Now Obama has already said, “Any effort to tie Keystone to the payroll tax cut, I will reject.” So that’s something. Exactly how much is hard to say.
Senate Minority Leader Mitch McConnell accused the President of “posturing” and claimed that some labor unions support Keystone XL, making it harder for Obama to reject the project. And the number-two Senate Republican has said the Senate must vote on the bill that comes from the House, KXL and all–there will be no further negotiation. For his part, Senator Reid, the chief Democrat, insisted a bill tied to the oil pipeline would be dead on arrival.
Incidentally, Senator McConnell is Congress’s fifth-biggest receiver of fossil fuel money, landing $1,193,508 since 1999. His number-three donor is Koch Industries, which stands to profit handsomely from the Keystone XL.
Many of Big Oil’s cronies America’s representatives will tell you that the Keystone XL will create thousands of jobs and enhance our national security. But as I’ve said before, the Keystone XL jobs claims you’ve heard are hugely exaggerated (no surprise since they came from TransCanada). Actually, even the pipeline company has admitted that permanent Keystone XL jobs would be in hundreds–”certainly not in the thousands.” And the energy security argument is based on a huge misconception.
It’s pretty simple. The Canadian oil industry needs to build the pipeline so it can sell more oil to Europe and Asia. That’s why much of the oil carried by KXL would be exported, doing nothing to cut our “unfriendly” oil imports. In fact, the pipeline would likely increase gas prices in several states, since the crude would bypass Midwest refineries. (You can read more Keystone XL facts and myths here.)
UPDATE: The State Department indicated Monday it would not approve the pipeline on an “arbitrary deadline:”
__________________________________________________
What you should do ->
List every person who is mentioned by name in the text on the Keystone XL pipeline, giving each one once.
__________________________________________________
N -2.896 7.973 3.014

A periodic cell (Al28N32Sc4Ta, charge +3), relaxed in DD-RSH-CAM:
65
Lattice="-5.0116 6.3218 5.4805 5.0116 6.3218 -5.4805 -5.0257 6.3218 -5.484" pbc="T T T"
Sc -0.016 12.619 -10.931
Al -0.139 11.224 -8.073
N -0.549 9.482 -7.46
Al -2.49 9.482 -7.295
Al -2.472 12.701 -7.257
N -0.563 12.744 -7.209
N -2.953 6.324 -5.455
N 2.012 6.36 -5.46
N -3.016 9.482 -5.464
Sc 0.007 9.483 -5.46
N 2.062 9.482 -5.468
N -2.953 12.641 -5.455
Sc -5.027 12.667 -5.451
Al 0.101 6.355 -5.416
Al -4.982 9.483 -5.43
N -2.582 15.804 -5.34
Al -2.464 7.901 -4.552
Al -2.463 11.064 -4.552
N -0.584 7.811 -4.502
Al 2.566 7.944 -4.511
N -5.599 7.979 -4.497
N -5.599 10.986 -4.497
N -0.584 11.154 -4.502
Al -2.2 13.993 -4.489
N -5.662 14.33 -4.409
N -5.661 17.278 -4.408
Ta -4.05 15.802 -4.103
N -3.135 4.715 -2.775
N -3.12 7.872 -2.762
N -3.119 11.092 -2.762
N -3.134 14.249 -2.773
Al -5.002 7.932 -2.747
Al 0.002 7.887 -2.736
N 1.921 7.917 -2.687
Al -5.002 11.033 -2.747
Al 0.002 11.078 -2.736
Al 0.086 4.767 -2.645
N 1.985 4.775 -2.647
Al -5.15 14.064 -2.594
Al -2.591 9.482 -2.007
N -0.636 6.324 -1.903
N -5.587 9.483 -1.934
N -0.69 9.482 -1.947
N -0.636 12.641 -1.903
Al -2.403 3.16 -1.77
N -0.51 3.16 -1.804
Al -2.512 6.337 -1.831
Al -7.469 9.482 -1.846
Al -7.483 12.585 -1.776
Al -2.511 12.627 -1.831
N -5.574 12.543 -1.73
Al -0.926 9.482 -0.137
N -3 6.283 0.02
Sc -5.039 9.482 0.01
N -2.841 9.482 -0.019
Al -4.911 6.289 0.065
Al -2.446 4.699 0.97
N -5.397 7.775 1.048
Al -2.574 7.828 1.02
Al -2.573 11.136 1.02
N -5.396 11.19 1.048
Al -7.211 11.294 0.991
N -3.091 4.726 2.793
Al -4.926 7.876 2.836
N -3.026 7.868 2.833

A periodic cell (Al28N32Sc4Ta, charge +1), relaxed in DD-RSH-CAM:
65
Lattice="-5.0116 6.3218 5.4805 5.0116 6.3218 -5.4805 -5.0257 6.3218 -5.484" pbc="T T T"
Al -0.15 11.245 -8.13
N -0.57 9.499 -7.496
Al -2.515 9.498 -7.33
Al -2.494 12.712 -7.287
N -0.586 12.76 -7.246
N -2.922 6.357 -5.5
N 1.947 6.383 -5.488
Al -4.996 9.493 -5.461
N -3.03 9.498 -5.487
Sc 0.006 9.498 -5.508
N 2.059 9.494 -5.479
N -2.943 12.648 -5.487
Sc -5.018 12.725 -5.465
Sc -4.997 18.894 -5.457
Al 0.041 6.371 -5.443
Al -2.467 7.911 -4.575
Al -2.47 11.086 -4.574
Al -2.279 14.103 -4.567
N -0.593 7.851 -4.521
Al 2.553 7.94 -4.543
N -5.605 7.973 -4.541
N -5.607 11.01 -4.539
N -0.594 11.147 -4.521
N -5.772 14.301 -4.444
N -5.799 17.356 -4.423
Ta -4.135 15.83 -3.987
Al -5.01 7.941 -2.787
N -3.129 7.888 -2.789
Al -0.01 7.916 -2.753
Al -5.006 11.054 -2.786
N -3.126 11.105 -2.787
Al -0.008 11.078 -2.752
N -3.091 14.221 -2.755
N -3.107 4.769 -2.743
Al 0.03 4.795 -2.668
N 1.923 4.789 -2.658
N 1.911 7.934 -2.72
Al -5.129 14.08 -2.659
N -5.571 9.498 -2.004
Al -2.624 9.496 -1.999
N -0.715 9.497 -1.958
Al -2.517 6.346 -1.854
N -0.64 6.367 -1.908
N -0.634 12.623 -1.898
Al -2.424 3.174 -1.791
N -0.534 3.173 -1.822
Al -7.464 9.496 -1.836
Al -7.494 12.612 -1.818
N -5.59 12.566 -1.78
Al -2.513 12.645 -1.849
Al -0.929 9.511 -0.128
Al -4.957 6.301 0.043
N -3.05 6.29 -0.005
Sc -5.176 9.494 -0.007
N -2.892 9.499 -0.046
N -7.46 9.479 0.061
Al -2.458 4.724 0.94
Al -7.311 11.207 0.896
N -5.433 7.761 1.043
Al -2.631 7.844 0.987
N -5.448 11.226 1.036
Al -2.645 11.159 0.993
N -3.099 4.738 2.762
Al -4.973 7.873 2.818
N -3.078 7.888 2.814

A periodic cell (Al28N32Sc4Ta, charge -1), relaxed in DD-RSH-CAM:
65
Lattice="-5.0116 6.3218 5.4805 5.0116 6.3218 -5.4805 -5.0257 6.3218 -5.484" pbc="T T T"
Al 0.005 11.03 -8.213
Al -2.493 9.472 -7.395
N -0.633 9.456 -7.441
Al -2.551 12.626 -7.403
N -0.653 12.625 -7.388
N -2.997 9.488 -5.577
N 2.021 6.345 -5.459
Al -4.896 9.422 -5.473
Sc 0.024 9.615 -5.52
N 2.169 9.554 -5.49
N -2.94 12.646 -5.518
N -3.137 15.801 -5.459
Al -0.679 12.763 -5.38
Al -2.381 7.963 -4.701
N -0.502 7.862 -4.592
Al 2.619 7.93 -4.58
N -5.551 7.964 -4.519
Al -2.619 11.042 -4.513
N -5.537 14.271 -4.51
Al -2.731 14.256 -4.472
N -5.541 17.31 -4.503
N -5.296 10.844 -4.383
N -0.746 11.146 -4.43
N -3.003 8.054 -2.955
N -2.988 4.723 -2.76
Al 0.119 4.696 -2.848
N 1.983 4.704 -2.807
N 2.034 7.945 -2.782
Al 0.184 7.971 -2.848
Al 0.06 11.089 -2.754
Al -4.935 7.879 -2.73
N -3.023 11.067 -2.653
Al -5.024 14.204 -2.709
Al -4.872 10.989 -2.605
N -3.159 14.224 -2.625
Al -2.125 6.523 -2.384
N -0.306 6.349 -2.164
Al -2.363 3.111 -1.862
N -5.579 9.417 -1.854
Al -2.355 9.49 -1.856
N -0.466 9.467 -1.875
N -0.575 12.635 -1.902
N -0.466 3.171 -1.818
Al -7.422 12.623 -1.837
N -5.528 12.602 -1.824
Al -2.465 12.649 -1.819
Al -7.47 9.424 -1.733
Ta -3.248 5.591 -0.583
Sc -0.244 6.236 -0.072
N -3.924 7.203 0.006
Sc -4.843 9.236 0.041
N -2.761 9.546 -0.03
Al -0.024 9.477 0.001
Sc -9.943 12.628 0.003
N -7.881 12.64 -0.002
Al -4.946 12.616 0.013
Al -2.44 7.883 0.907
Al -7.414 11.005 0.873
N -5.533 11.059 0.892
Al -2.386 11.076 0.902
N -5.957 7.945 1.175
Al -2.132 4.539 1.29
Al -4.989 7.862 2.737
N -3.061 7.874 2.746
N -3.023 4.673 2.919

A periodic cell (Al28N32Sc4Ta, charge -3), relaxed in DD-RSH-CAM:
65
Lattice="-5.0116 6.3218 5.4805 5.0116 6.3218 -5.4805 -5.0257 6.3218 -5.484" pbc="T T T"
Al -0.01 11.042 -8.294
N -0.693 9.619 -7.35
N -0.497 12.649 -7.389
Al -2.456 12.662 -7.377
Al -2.569 15.805 -7.342
Al -2.52 9.646 -7.213
N -3.278 12.34 -5.851
N -3.258 16.038 -5.614
Sc -0.054 9.545 -5.469
Al 0.008 6.292 -5.44
N -3.056 6.355 -5.427
Al -4.975 9.529 -5.393
N -3.06 9.518 -5.372
N 2.021 9.531 -5.443
Al 2.499 7.927 -4.6
N -0.613 7.836 -4.536
Al -2.504 7.919 -4.537
N -5.646 7.995 -4.533
Al -2.777 11.273 -4.47
N -0.581 11.326 -4.528
Ta -3.181 14.174 -4.498
N -5.702 17.349 -4.545
N -5.62 10.922 -4.399
N -5.767 14.443 -4.449
Al -1.152 13.102 -3.953
N -3.117 4.731 -2.767
Al 0.049 4.816 -2.752
N 1.922 4.76 -2.83
Al 0.015 7.899 -2.763
N 1.911 7.922 -2.797
Al -5.027 7.95 -2.764
N -3.126 7.894 -2.744
Al -5.032 11.032 -2.657
Al 0.03 11.075 -2.737
Al -5.213 14.26 -2.664
N -3.171 10.927 -2.624
N -3.4 14.411 -2.352
N -0.642 12.745 -2.059
Al -2.452 6.305 -1.976
N -0.636 6.365 -2.044
Al -2.758 12.694 -2.016
N -5.714 9.451 -1.903
N -0.615 9.499 -1.898
Al -2.451 3.205 -1.813
N -0.494 3.241 -1.756
Al -2.546 9.438 -1.788
Al -7.479 12.636 -1.729
N -5.626 12.596 -1.747
Al -4.644 6.25 -0.209
N -2.773 6.189 -0.131
Sc -0.104 12.652 -0.054
Sc -0.22 6.342 0.033
N -3.065 9.483 -0.027
Al -0.124 9.523 -0.026
N -3.065 12.644 -0.021
Sc -5.42 9.221 0.143
Al -2.563 11.017 0.861
Al -7.53 11.089 0.924
Al -2.421 4.692 0.968
Al -2.684 7.954 0.99
N -5.646 11.125 0.978
N -4.56 7.587 1.106
N -3.105 4.8 2.741
Al -4.723 8.047 2.923
N -2.895 7.97 3.023

A periodic cell (Al28N32Sc4Ta, charge +2, net moment 1 μB), relaxed in DD-RSH-CAM:
65
Lattice="-5.0116 6.3218 5.4805 5.0116 6.3218 -5.4805 -5.0257 6.3218 -5.484" pbc="T T T"
Al -0.13 11.233 -8.093
N -0.541 9.482 -7.48
Al -2.49 9.482 -7.303
Al -2.472 12.701 -7.259
N -0.564 12.745 -7.217
N -2.931 6.321 -5.457
N 1.995 6.369 -5.465
N -3.007 9.482 -5.464
Sc 0.017 9.482 -5.477
N 2.07 9.482 -5.464
N -2.931 12.644 -5.457
Al 0.089 6.358 -5.416
Al -4.974 9.482 -5.433
Sc -5.007 12.697 -5.443
Sc -5.007 18.912 -5.443
Al -2.454 7.892 -4.551
Al -2.454 11.072 -4.551
N -0.577 7.825 -4.502
Al 2.571 7.939 -4.512
N -5.59 7.971 -4.508
N -5.59 10.994 -4.508
N -0.576 11.139 -4.502
Al -2.22 14.062 -4.528
N -5.728 14.303 -4.411
N -5.728 17.305 -4.411
Ta -4.111 15.804 -4.015
N -3.099 4.734 -2.755
Al -4.996 7.931 -2.755
N -3.114 7.87 -2.765
Al -4.996 11.034 -2.755
N -3.114 11.095 -2.765
N -3.099 14.231 -2.755
Al 0.008 7.896 -2.733
N 1.927 7.921 -2.688
Al 0.008 11.068 -2.733
Al 0.075 4.777 -2.639
N 1.97 4.775 -2.639
Al -5.141 14.053 -2.613
N -5.568 9.482 -1.957
Al -2.606 9.482 -1.994
N -0.623 6.341 -1.89
N -0.7 9.482 -1.948
N -0.623 12.624 -1.89
Al -2.396 3.16 -1.767
N -0.507 3.16 -1.8
Al -2.499 6.333 -1.833
Al -7.46 9.482 -1.806
Al -7.484 12.586 -1.779
Al -2.499 12.632 -1.833
N -5.575 12.541 -1.737
Al -0.928 9.482 -0.129
N -3.017 6.273 0.015
Sc -5.104 9.482 0.017
N -2.863 9.482 -0.023
Al -4.923 6.285 0.065
N -7.491 9.482 0.133
Al -2.44 4.703 0.968
Al -2.605 7.825 1.015
Al -2.605 11.14 1.015
Al -7.232 11.224 0.953
N -5.392 7.757 1.059
N -5.392 11.207 1.059
N -3.084 4.721 2.792
Al -4.937 7.866 2.841
N -3.042 7.867 2.842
__________________________________________________
Completed exercise ->
Obama, Mitch McConnell, Reid